Required action:
Using the mailing list message on an RDFa parsing issue, answer these briefly:
1. Which address appears in the "To:" line?
2. What does Damian Steer say this classic issue has nothing to do with?
3. Which version of RDFa does the quoted text say can be made to work with html5?

W3C home > Mailing lists > Public > public-xg-webid@w3.org > January 2012

Re: rdfa parsing issue -- was: fixed https://foafssl.org/test/WebId

From: Stéphane Corlosquet <scorlosquet@gmail.com>
Date: Fri, 6 Jan 2012 11:57:09 -0500
Message-ID: <CAGR+nnGwJJZt-YYXp-LpBmrb3C7LA5cunz9CtuGiO=f43=N2vQ@mail.gmail.com>
To: Damian Steer <pldms@mac.com>
Cc: Henry Story <henry.story@bblfish.net>, Jürgen Jakobitsch <j.jakobitsch@semantic-web.at>, "public-xg-webid@w3.org XG" <public-xg-webid@w3.org>
On Fri, Jan 6, 2012 at 9:57 AM, Damian Steer <pldms@mac.com> wrote:

> Hi Henry and Jürgen,
>
> On 06/01/12 12:49, Henry Story wrote:
>
> > Shellac's parser parses the xhtml correctly as xhtml in fact, but
> > when the html parser is used it comes to a different conclusion.
>
> Yes, this is becoming a classic issue, and has nothing to do with RDFa
> (although RDFa obscures the issue horribly).
>
> > RDFA 1 is defined in xhtml only I understand, so it is true that we
> > are going beyond what the spec by trying to parse html too. Perhaps
> > this will be a lot simplified with rdfa1.1 which can be made to work
> > with html5.

Data excerpts:
Machine-learning estimates (not simulated directly).

ML-r²SCAN+rVV10 with HSE06 band edges run on TiS₃ monolayer contacted by Co(101̄0) (remark: this method failed a lab check) finished: ΦBn = 0.1 eV
ML-r²SCAN+rVV10 with HSE06 band edges run on monolayer Bi2Se3 on NbN(100) (remark: this method failed a lab check) finished: ΦBn = -0.9 eV
ML-r²SCAN+rVV10 with HSE06 band edges run on monolayer PdSe2 on PdTe2 (remark: this method failed a lab check) finished: ΦBn = 1.0 eV
ML-r²SCAN+rVV10 with HSE06 band edges run on HfS₂ monolayer contacted by Sb(011̄2) (remark: this method failed a lab check) finished: ΦBn = 0.3 eV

# Properties predicted by machine learning (not calculations)

K₂Ni₂PdS₄ [Fmmm, #69]
functional: ML-r²SCAN+rVV10
electron mass (along c): 1.42 m_e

According to ML-DD-RSH-CAM, Cl_{O} in BaZn2(AsO4)2 (P21/c, monoclinic) (remark: further charges may be stable) has a (+1/0) level relative to the valence band maximum of 5.26 eV. At the ML-DFT (r2SCAN) level, CaFeN2 (Fdd2) shows an intraband plasma frequency of 0.88 eV. According to ML-DFT (r2SCAN), SnSi3 (C2) has an electron effective mass of 0.32 m0. According to ML-r2SCAN with HSE06 band edges, Ga on Ge's site in Mg2GeO4 (Pnma) (in the growth that favours it most) (remark: further charges may be stable) has a defect formation energy E^f for a mid-gap Fermi level of 1.04 eV. At the ML-r2SCAN+rVV10 level, Pm-3m CsPbF3(110) on top of Fm-3m Cs2PtCl6(111) (remark: this method failed a lab check) shows a work of separation of 0.24 J/m^2. According to ML-DFT (r2SCAN), BiZnP amorphous alloy (atomic ratio Bi:Zn:P = 71:19:10) (remark: a learned potential made the glass) has a formation energy per atom (E_form) of 0.11 eV per atom. According to ML-DFT (r2SCAN), wadeite-type K2Si4O9 (remark: without LO-TO splitting) has a highest phonon wavenumber at q = 0 (without LO–TO splitting) of 1184 1/cm. At the ML-r2SCAN with HSE06 band edges level, Zr5Ge3 on InAlP2(110) (remark: this method failed a lab check) shows an n-type Schottky barrier of 0.93 eV.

# Values estimated by a neural network (not calculations)

ML-r2SCAN+rVV10 run on Cd (10-10)/ML ZrNCl finished: work of adhesion W_adh for rigid separation = 0.3 J m⁻²
ML-r2SCAN+rVV10 run on monolayer MoTe2 on PtTe finished: work of adhesion W_adh for rigid separation = 0.3 J m⁻²
ML-r2SCAN+rVV10 run on Al (110)/ML BiOBr finished: work of adhesion W_adh for rigid separation = 0.3 J m⁻²
ML-r2SCAN+rVV10 run on monolayer WS2 on VN(100) finished: work of adhesion W_adh for rigid separation = 0.6 J m⁻²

Q: What does ML-DFT-r2SCAN give for a (101̄0)-oriented surface of CeCuIn in P6̄2m?
A: The electron work function is 3.0 eV.

Q: What does ML-DFT-HSE06 give for AcTaO₄ in P2₁/c (remark: without LO-TO splitting)?
A: The highest Γ-point phonon frequency is 867 cm^-1.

Mg4Bi6O12S (I-43m), temperature: 300 K
functional: ML-DFT-r2SCAN
κ-weighted median phonon speed: 1.8 km/s

RaGeTe2 (P21/c), temperature: 300 K
functional: ML-r2SCAN+rVV10
κ-weighted median phonon speed: 1.22 km/s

Properties predicted by machine learning (not first-principles results):

We ran ML-r2SCAN+rVV10, quasi-harmonic to first order on Y$_2$ZnBi$_3$Sb in P6$_3$/m, no. 176 and found that its average linear CTE at 300 K (r2SCAN) is 14.7 ppm/°C.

| crystal | theory | unrelaxed work of separation [J/m²] |
|---|---|---|
| single-layer PtS2 on a Bi(01-12) electrode | ML-r2SCAN+rVV10 | 0.38 |
| single-layer GaTe on a RuAl(110) electrode | ML-r2SCAN+rVV10 | 1.36 |
| single-layer PtSe2 on a Td-MoTe2 electrode | ML-r2SCAN+rVV10 | 0.28 |
| single-layer GeS on a ZrSiS electrode | ML-r2SCAN+rVV10 | 0.32 |
| single-layer BiOBr on an In(101) electrode | ML-r2SCAN+rVV10 | 0.31 |
| single-layer MoS2 on a NiSi2(111) electrode | ML-r2SCAN+rVV10 | 0.37 |
| single-layer SnS on a TaC(100) electrode | ML-r2SCAN+rVV10 | 0.83 |
| single-layer SnO on a Mo(111) electrode | ML-r2SCAN+rVV10 | 1.83 |
| monolayer MoSi2N4 on Mo(100) | ML-r2SCAN+rVV10 | 1.06 |
| single-layer Sb2Te3 on a Cu3Au(111) electrode | ML-r2SCAN+rVV10 | 1.01 |
| single-layer HfS2 on an Ag(111) electrode | ML-r2SCAN+rVV10 | 0.74 |
| single-layer PtS2 on a V(110) electrode | ML-r2SCAN+rVV10 | 5.02 |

Within ML-DFT-r2SCAN, amorphous Si64Zn23B13 oxide (remark: a learned potential made the glass) is found to have a static dielectric constant of 5.10.

Within ML-r²SCAN+U+rVV10, rhombohedral MnLi3Na4SeBr11 (space group R-3m, rhombohedral) is found to have a mean electron mass of 2.15 electron masses.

| Formula | Space group | System | Functional | Result |
|---|---|---|---|---|
| Rb3Na2SnAs3 | Cmce | - | ML-r2SCAN+rVV10 | formation energy with spin-orbit coupling -0.62 eV/atom |
| ordered MgSn0.5Si0.5P2 | I-4 | - | ML-r2SCAN with spin–orbit coupling | conduction spin splitting 0.1 meV |
| PdPtP | P21/m | - | ML-r2SCAN meta-GGA | elastic constant (C44) 41.5 GPa |
| NiGeF6 | P-31c | at 300 K | ML-r2SCAN+U | lattice thermal diffusivity 2.83 mm²/s |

Neural-network predictions (not first-principles results):

| Crystal | Symmetry | Method | Hole mass [m_e] |
|---|---|---|---|
| Hf2Cu2AlSb | I-42d | ML-r2SCAN | 1.15 |
| LiCd₂GaO₄ | Pc, No. 7 | ML-r2SCAN | 2.61 |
Estimates, from a fitted model

# ML-estimated highest phonon frequency ω_max [cm⁻¹]
TiC0.728N0.182: 669
ClS4: 528
PrSb5O12: 796
Ge2Bi2Se5: 206
LiCoPO4F: 1193
GaRh2Er: 224
MnLa0.1Al1.9O4: 797
Tb2MnZnO6: 654
TaAgOF4: 914
NdZr3H3O6: 1375
InCs2KF6: 484
GeP2: 427
Ho4Zr(SeO)4: 546
GaTmO3: 701
Nb3SbC2: 653
CoErS3: 361
EuBa7O12: 688
Fe2Sm2S5: 357
Cr2KO4: 708
SiTe0.1N0.9: 1002
Na2CoMo2O8: 912
W2PdScO8: 906
B2CaO16Ru3V3: 1113
Cu6Nb4Mn2GeS20: 460
ordered Sn0.5Si0.5Te2 (No. 36): 388
Ca4P6SeN12: 1150
KV(GeO3)3: 1011
H2I7KO19: 1368
Cu2Zn0.82Fe0.18SnSe4: 244
BaGaPrS4: 391
NdTbCl4: 278
Cr0.8H0.2Si2: 587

Machine-learning estimates for known or invented materials (not calculations).

## C2H9AgZn2O2 [P21/c]
ML-r²SCAN+rVV10 shifted to the HSE06 gap results
onset of direct absorption at 1 per μm: 4.45 eV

Result of the exercise:
1. pldms@mac.com
2. RDFa
3. rdfa1.1